10 IT Services Simplification and the Safe Harbour Reforms
India’s IT services sector the largest immediate interface between the Indian economy and AI received a set of tax simplification measures in Budget 2026-27 that are significant both in their practical effect and in their signal. All categories of IT services, including software development, IT enabled services, knowledge process outsourcing and contract R&D, have been consolidated under a single category with a common safe harbour margin of 15.5%. The threshold for availing safe harbour has been raised from ₹300 crore to ₹2,000 crore, substantially expanding the number of companies that can benefit without extensive transfer pricing documentation.
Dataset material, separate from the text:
At the rev-vdW-DF2//r2SCAN+rVV10 level, the removal of one surface atom as IrI3(g) on iridium (111) surface, bare before adsorption, with 3.9 × 10¹⁴ I atoms/cm² adsorbed (0.76 nm² cell) (remark: not checked against measurements; an upper bound) shows a minimum removal energy over the sites sampled, any ligands coming from the surface of 9.23 eV. According to ωB97M-V//r2SCAN+rVV10, the reaction Si2H6(g) + H* → SiH3* + SiH4(g) (exchange with a surface group; the molecule's Si atom gives one of its own H atoms to the leaving group, and takes the surface's) at a surface Si atom on H-covered Si(001)-2×1, strained by +1.5% in its plane (2.44 nm² cell) (remark: not checked against measurements) has a reactant adsorption energy (negative if bound) of -0.51 eV, an energy change on going from the separated reactants to the separated products of -0.33 eV, a product-complex energy relative to the separated reactants (products adsorbed, not yet desorbed) of -0.54 eV and a desorption energy of the gaseous product of 0.21 eV. According to LDA on r2SCAN+rVV10 geometries, a free-standing HfO<sub>2</sub> slab (parent phase: monoclinic P21/c, orientation: (-101), cation layers: 8) (with 1 × (O replaced by NH) on each face per 35 Å² cell) (remark: not checked against measurements; sensitive to the arrangement of H) has an absolute vacuum-level difference between the two surfaces of 0.00 eV. According to harmonic transition-state theory on RPBE//rev-vdW-DF2, WO<sub>2</sub>Br<sub>2</sub>* → WO<sub>2</sub>Br* + Br* on W(110) (remark: a bond is so stretched that an adsorbate may be little more than its pieces) has a log10 of the forward rate constant in s⁻¹ at 200 °C of 9.3, a log10 of the forward rate constant in s⁻¹ at 300 °C of 9.9 and a log10 of the forward rate constant in s⁻¹ at 400 °C of 10.3. According to r2SCAN-D4//ωB97X-D3(BJ), the gas-phase dissociative ionization e⁻ + BF3(NCMe) → BF3 + MeCN⁺ + 2 e⁻ (NCMe: acetonitrile) (remark: not checked against measurements) has a thermochemical threshold E<sub>th</sub>(0 K) of 12.03 eV. According to r2SCAN+rVV10, ZrO<sub>2</sub> in the polar orthorhombic Pca2_1 structure with Ta replacing 12.5% of the cations and 3.12% of the cation sites left empty for charge compensation (stress-free, one quasi-random Zr27Ta4O64 cell) (remark: not checked against measurements) has a unit-cell edge length a of 5.254 angstrom, a unit-cell parameter b of 5.032 angstrom and a c of 5.065 angstrom. According to LAK with a full core hole on r2SCAN geometries, an O atom (neighbours In at 2.09 Å (which has 6 O), In at 2.15 Å (6 O), In at 2.18 Å (6 O), In at 2.32 Å (6 O)) in In<sub>2</sub>O<sub>3</sub> (amorphous) (defect-free, quenched sample 2, 1 eV broadening, energy scale calibrated to ZnO's measured peak) (remark: not checked against measurements; a learned potential made the glass) has an oxygen K-edge photoabsorption cross section at peak 1 of 2 of 1.01 Mb and an O K-edge XANES peak height (absolute cross section, 2nd of 2 peaks) of 0.89 Mb. According to PBE0-D3(BJ), the gas-phase reaction MoCl(NH2)4 → Mo(NH2)4 + Cl has a reactant Mo-Cl distance to the leaving group of 2.374 angstrom, a cumulative Wiberg-Mayer bond order of the leaving ligand to the remaining fragment of 0.65, an inverse compliance constant of the breaking bond of 140 N/m, a QTAIM charge of the leaving ligand in the reactant of -0.63 e and an electronic bond dissociation energy without fragment relaxation of 425 kJ/mol. According to r2SCAN+rVV10, the reaction O-H* + HfI4 → O-HfI3* + HI on amorphous Ta2O5 with 4.7 OH per nm² (1.27 nm² cell) (remark: not checked against measurements; one patch of a glass that a learned potential made; the slab has a lower form) has a reaction energy with the products still adsorbed, referenced to the separated reactants of -2.30 eV, a ΔE<sub>r</sub> for non-interacting reactants going to non-interacting products of -1.75 eV and a desorption energy of the gaseous by-product of 0.55 eV. At the RPBE//rev-vdW-DF2 level, Nb<sub>2</sub>F<sub>5</sub> in Im-3m (remark: not checked against measurements; has imaginary modes; open d shells are described poorly without a U) shows a harmonic-phonon reaction free energy for formation from solid Nb and F<sub>2</sub> gas (200 °C, 1 bar) of -2.335 eV per atom, a harmonic-phonon reaction free energy for formation from solid Nb and F<sub>2</sub> gas (300 °C, 1 bar) of -2.275 eV per atom and a harmonic-phonon reaction free energy for formation from solid Nb and F<sub>2</sub> gas (400 °C, 1 bar) of -2.215 eV per atom. According to HSE06 (relaxed in HSE06), interstitial hydrogen in amorphous indium gallium zinc oxide (In:Ga:Zn = 2:1:1) (171-atom sample no. 3, Fermi level at the conduction band minimum, against ½H2) (remark: a learned potential made the glass; the activation energy is too high, to judge by measurements) has a formation plus migration energy for long-range diffusion, from the lowest-energy site, charge state +1 of 0.25 eV. According to ωB97M-V//ωB97X-D3(BJ), the gas-phase dissociative electron attachment e⁻ + SiMe3 → SiMe2 + CH3⁻ (remark: not checked against measurements) has a thermochemical threshold E<sub>th</sub>(0 K) of 2.52 eV.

The Unilateral Advance Pricing Agreement process for IT services has also been fast tracked.
These measures address a structural vulnerability of the IT sector that the budget context makes acute. India’s software exports are concentrated in the US and EU 70% of exports flow to these two markets and AI driven automation is disrupting the entry level and mid level service segments that form the base of the pyramid. Geopolitical tensions, stricter visa regimes and data localisation pressures compound this exposure. Reducing the compliance and tax burden on IT companies is a form of defensive support preserving competitiveness in a sector undergoing structural stress while it adapts to an AI augmented service model.
11 Future Plans and the Direction of India’s AI Strategy
India appears to be pursuing a layered approach building physical infrastructure through data centres and semiconductor fabs, strengthening the component and material base through Electronics Components Manufacturing Scheme (ECMS) and ISM 2.0 developing indigenous AI capability through the India AI Mission and preserving the IT services sector’s competitiveness through tax simplification while the 2047 tax horizon signals that policymakers understand this is a generational effort, not a five year plan.
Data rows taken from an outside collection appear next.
DFT results

We ran r²SCAN on Mg$_{7}$Pd$_{2}$Ga$_{2}$ (C2/m) and found that its crystallographic density D$_{x}$ is 4.37 g cm⁻³, its formation energy with respect to competing phases is 90 meV atom⁻¹, its atomisation energy per atom is 2.65 eV per atom and its electronic density of states at the Fermi level N(E$_{F}$) is 0.26 per eV per atom.
When Sc6AsSe5 (C2/m) is calculated with r²SCAN, the crystallographic density D$_{x}$ is 5.00 g cm⁻³, the formation energy with respect to competing phases is 13 meV atom⁻¹, the atomisation energy per atom is 5.11 eV per atom and the electronic density of states at the Fermi level N(E$_{F}$) is 0.49 per eV per atom.
We ran r²SCAN on BaPb$_{6}$Sn$_{2}$ (P4/mmm) and found that its crystallographic density D$_{x}$ is 8.98 g cm⁻³, its formation energy with respect to competing phases is 26 meV atom⁻¹, its atomisation energy per atom is 3.04 eV per atom and its electronic density of states at the Fermi level N(E$_{F}$) is 0.41 per eV per atom.
When NdSiS$_{3}$ (P2$_{1}$/c) is calculated with r2SCAN+rVV10, the crystallographic density D$_{x}$ is 4.01 g cm⁻³ and the formation energy with respect to competing phases is 6 meV atom⁻¹.
When Ac$_{5}$Sn$_{4}$ (Cmce) is calculated with r²SCAN, the crystallographic density D$_{x}$ is 7.86 g cm⁻³, the formation energy with respect to competing phases is -4 meV atom⁻¹, the atomisation energy per atom is 4.27 eV per atom and the electronic density of states at the Fermi level N(E$_{F}$) is 0.30 per eV per atom.
When Bi2NiO6 (P-31m) is calculated with r2SCAN+U, the crystallographic density D$_{x}$ is 8.41 g cm⁻³ and the formation energy with respect to competing phases is 144 meV atom⁻¹.
We ran r²SCAN on Fe$_{3}$Co$_{5}$ (Cmmm) and found that its crystallographic density D$_{x}$ is 8.49 g cm⁻³, its formation energy with respect to competing phases is 15 meV atom⁻¹, its atomisation energy per atom is 4.85 eV per atom and its electronic density of states at the Fermi level N(E$_{F}$) is 0.68 per eV per atom.
We ran r²SCAN on Sr$_{2}$Pt$_{4}$ZnSi$_{3}$ (P$\bar{4}$m2) and found that its crystallographic density D$_{x}$ is 9.88 g cm⁻³, its formation energy with respect to competing phases is 11 meV atom⁻¹, its atomisation energy per atom is 5.11 eV per atom and its electronic density of states at the Fermi level N(E$_{F}$) is 0.50 per eV per atom.
When Ba$_{6}$Rh$_{2}$Au (P$\bar{3}$1m) is calculated with r²SCAN, the crystallographic density D$_{x}$ is 5.20 g cm⁻³, the formation energy with respect to competing phases is 13 meV atom⁻¹, the atomisation energy per atom is 3.29 eV per atom and the electronic density of states at the Fermi level N(E$_{F}$) is 0.71 per eV per atom.
When Ni$_{6}$Ge$_{2}$B (P$\bar{6}$2m) is calculated with r²SCAN, the crystallographic density D$_{x}$ is 8.82 g cm⁻³, the formation energy with respect to competing phases is -5 meV atom⁻¹, the atomisation energy per atom is 4.93 eV per atom and the electronic density of states at the Fermi level N(E$_{F}$) is 0.48 per eV per atom.
When Li4Ca3P4 (Immm) is calculated with r²SCAN, the crystallographic density D$_{x}$ is 2.31 g cm⁻³, the formation energy with respect to competing phases is -1 meV atom⁻¹ and the atomisation energy per atom is 3.47 eV per atom.
When HfTa3C2 (P-3m1) is calculated with r²SCAN, the crystallographic density D$_{x}$ is 14.52 g cm⁻³, the formation energy with respect to competing phases is 82 meV atom⁻¹, the atomisation energy per atom is 8.22 eV per atom and the electronic density of states at the Fermi level N(E$_{F}$) is 0.41 per eV per atom.
When ZnInGaTe$_{4}$ (I$\bar{4}$) is calculated with r²SCAN, the crystallographic density D$_{x}$ is 5.56 g cm⁻³, the formation energy with respect to competing phases is 3 meV atom⁻¹ and the atomisation energy per atom is 2.74 eV per atom.
Measurements on Ge(SeO3)2 (P21/c) find a density of 4.336 g/cm³ (α, monoclinic, single crystal, X-ray density from lattice parameters). We ran r²SCAN on Ge(SeO$_{3}$)$_{2}$ (P2$_{1}$/c) and found that its crystallographic density D$_{x}$ is 4.25 g cm⁻³, its formation energy with respect to competing phases is -49 meV atom⁻¹ and its atomisation energy per atom is 3.99 eV per atom.
When pyrochlore Lu$_{2}$V$_{2}$O$_{7}$ is calculated with r2SCAN+U, the crystallographic density D$_{x}$ is 7.71 g cm⁻³ and the formation energy with respect to competing phases is 35 meV atom⁻¹.
When CaAl$_{2}$P$_{2}$ (P6$_{3}$/mmc) is calculated with r²SCAN, the crystallographic density D$_{x}$ is 2.43 g cm⁻³, the formation energy with respect to competing phases is 26 meV atom⁻¹ and the atomisation energy per atom is 4.11 eV per atom.
We ran r2SCAN+U on Sr10Fe10O29 (Pmmm) and found that its crystallographic density D$_{x}$ is 5.48 g cm⁻³, its formation energy with respect to competing phases is 7 meV atom⁻¹ and its electronic density of states at the Fermi level N(E$_{F}$) is 0.10 per eV per atom.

The Economic Survey 2025-26’s advocacy for open source AI models is particularly significant as a forward looking orientation. Proprietary models concentrate AI power in a handful of global firms and create strategic dependence precisely the pattern India has experienced in semiconductors and must not repeat in AI. Open models offer lower entry barriers, greater adaptability and align well with India’s large open source developer community. The India AI Innovation Centre’s mandate to develop indigenous Large Multimodal Models trained on Indian datasets is the institutional expression of this orientation, though it remains nascent.
The most consequential unresolved question for India’s AI future is whether the country can transition from being a deployer of AI applying foreign models to domestic problems to being a developer of foundational AI systems. The budget’s investments in compute, data platforms and indigenous model development are necessary conditions for that transition. But they are not sufficient as long as the gap between allocation and utilisation persists, the talent pipeline remains misaligned with industry needs and the regulatory framework around AI privacy, security and intellectual property remains undefined.